> _Activity A_
Do these statements agree with the timpani interview below: (i) timpani stop ringing sooner than most drums, (ii) pedals and cranks are used to tune timpani, (iii) Jonathan Greeney misses Cleveland's winter snow? Answer yes or no for each and quote the deciding words.
> _Activity B_
According to the timpani interview, what are all the materials that a mallet's core can be made of?

> _Text section_
Tags: c-town, hazing, Jonathan Greeney, mallets, shaft, timpani, xalapa, yoko
jonathan greeney just joined the band at the beginning of this season… he’s the one in the back banging on those nifty kettledrums (“timpani” if you want to be all fancy-pants about it). he also responds to texted shout-outs very well. thanks jon! (frosh!)
what’s so awesome about timpani?
As far as orchestral percussion goes, I don’t think there is anything more satisfying than playing timpani with a great orchestra. For those who don’t know, timpani are “pitched drums” tuned on the fly by the use of pedals and cranks which alter the note each drum has to offer at any given time. They also “ring” a lot longer than most drums. On top of all of that, they are loud which puts the timpani in a leading position that can really drive the orchestra. And let’s not forget… chicks dig drummers!
could you talk a bit about the mallets you use?
So you’ve got three main ingredients: the shaft, the core, and the covering material on that core. Any change in any one of these categories changes the sound. The shaft can be made of wood, bamboo or plastic of all different lengths and sizes. The core, which is attached to the end of the shaft, can be made of very hard pressed felt, wood, cork, or leather. The covering material over the core is usually felt. With different combinations of shafts, cores, and covering, you have a lot to play with to achieve the tone you want. Then you can alter the tone even more by how you hit the drum, but that’s a whole other subject.
you realize how difficult it is for me not to make a “shaft” joke here?! jeez. your graduate work took place in cleveland – what do you miss about c-town?
Hands down, the Great Lakes Christmas Ale! I love Portland beers, but god do I miss that Christmas Ale around the holidays! I thought I’d miss the iron chef Michael Simon’s restaurants but I gotta say Portland has the best restaurants I’ve ever been to. We lived on the east side in Shaker Heights and it was a really nice place to raise a family…. then again so is Portland. I can tell you I don’t miss the snow in the winter and the humidity in the summer.

> _Record excerpts_
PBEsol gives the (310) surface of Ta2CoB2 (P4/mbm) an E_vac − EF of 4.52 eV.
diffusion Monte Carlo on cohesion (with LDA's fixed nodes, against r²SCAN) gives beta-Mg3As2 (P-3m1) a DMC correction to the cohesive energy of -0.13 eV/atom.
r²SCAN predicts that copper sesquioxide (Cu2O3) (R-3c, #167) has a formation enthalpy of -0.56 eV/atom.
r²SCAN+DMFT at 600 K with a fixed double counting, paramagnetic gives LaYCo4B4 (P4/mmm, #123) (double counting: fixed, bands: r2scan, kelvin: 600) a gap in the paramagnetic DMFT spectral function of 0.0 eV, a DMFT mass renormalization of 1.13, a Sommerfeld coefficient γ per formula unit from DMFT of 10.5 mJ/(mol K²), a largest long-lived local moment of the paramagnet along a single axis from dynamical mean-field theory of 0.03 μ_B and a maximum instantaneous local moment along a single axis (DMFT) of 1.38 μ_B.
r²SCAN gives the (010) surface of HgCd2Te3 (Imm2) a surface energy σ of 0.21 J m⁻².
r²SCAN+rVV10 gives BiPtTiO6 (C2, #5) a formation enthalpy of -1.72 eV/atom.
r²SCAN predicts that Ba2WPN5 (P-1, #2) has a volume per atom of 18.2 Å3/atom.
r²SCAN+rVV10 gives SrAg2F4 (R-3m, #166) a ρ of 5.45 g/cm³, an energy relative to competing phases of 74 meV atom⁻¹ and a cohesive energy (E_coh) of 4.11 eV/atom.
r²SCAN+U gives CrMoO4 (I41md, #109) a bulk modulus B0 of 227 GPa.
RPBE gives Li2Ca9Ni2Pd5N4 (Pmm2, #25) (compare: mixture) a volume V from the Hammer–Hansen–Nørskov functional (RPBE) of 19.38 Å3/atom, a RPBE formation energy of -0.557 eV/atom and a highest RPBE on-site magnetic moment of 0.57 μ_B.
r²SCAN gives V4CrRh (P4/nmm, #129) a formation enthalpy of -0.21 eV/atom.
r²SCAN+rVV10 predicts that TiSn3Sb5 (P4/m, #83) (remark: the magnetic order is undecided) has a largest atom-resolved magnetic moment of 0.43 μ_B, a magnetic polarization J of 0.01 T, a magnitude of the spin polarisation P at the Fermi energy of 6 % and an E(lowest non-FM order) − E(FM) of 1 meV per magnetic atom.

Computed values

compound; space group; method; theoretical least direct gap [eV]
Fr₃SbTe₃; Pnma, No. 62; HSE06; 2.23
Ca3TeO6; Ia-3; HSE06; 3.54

> _Answer box A_
(i) No: "They also “ring” a lot longer than most drums."
(ii) Yes: "tuned on the fly by the use of pedals and cranks"
(iii) No: "I don’t miss the snow in the winter"

> _Answer box B_
Very hard pressed felt, wood, cork, and leather.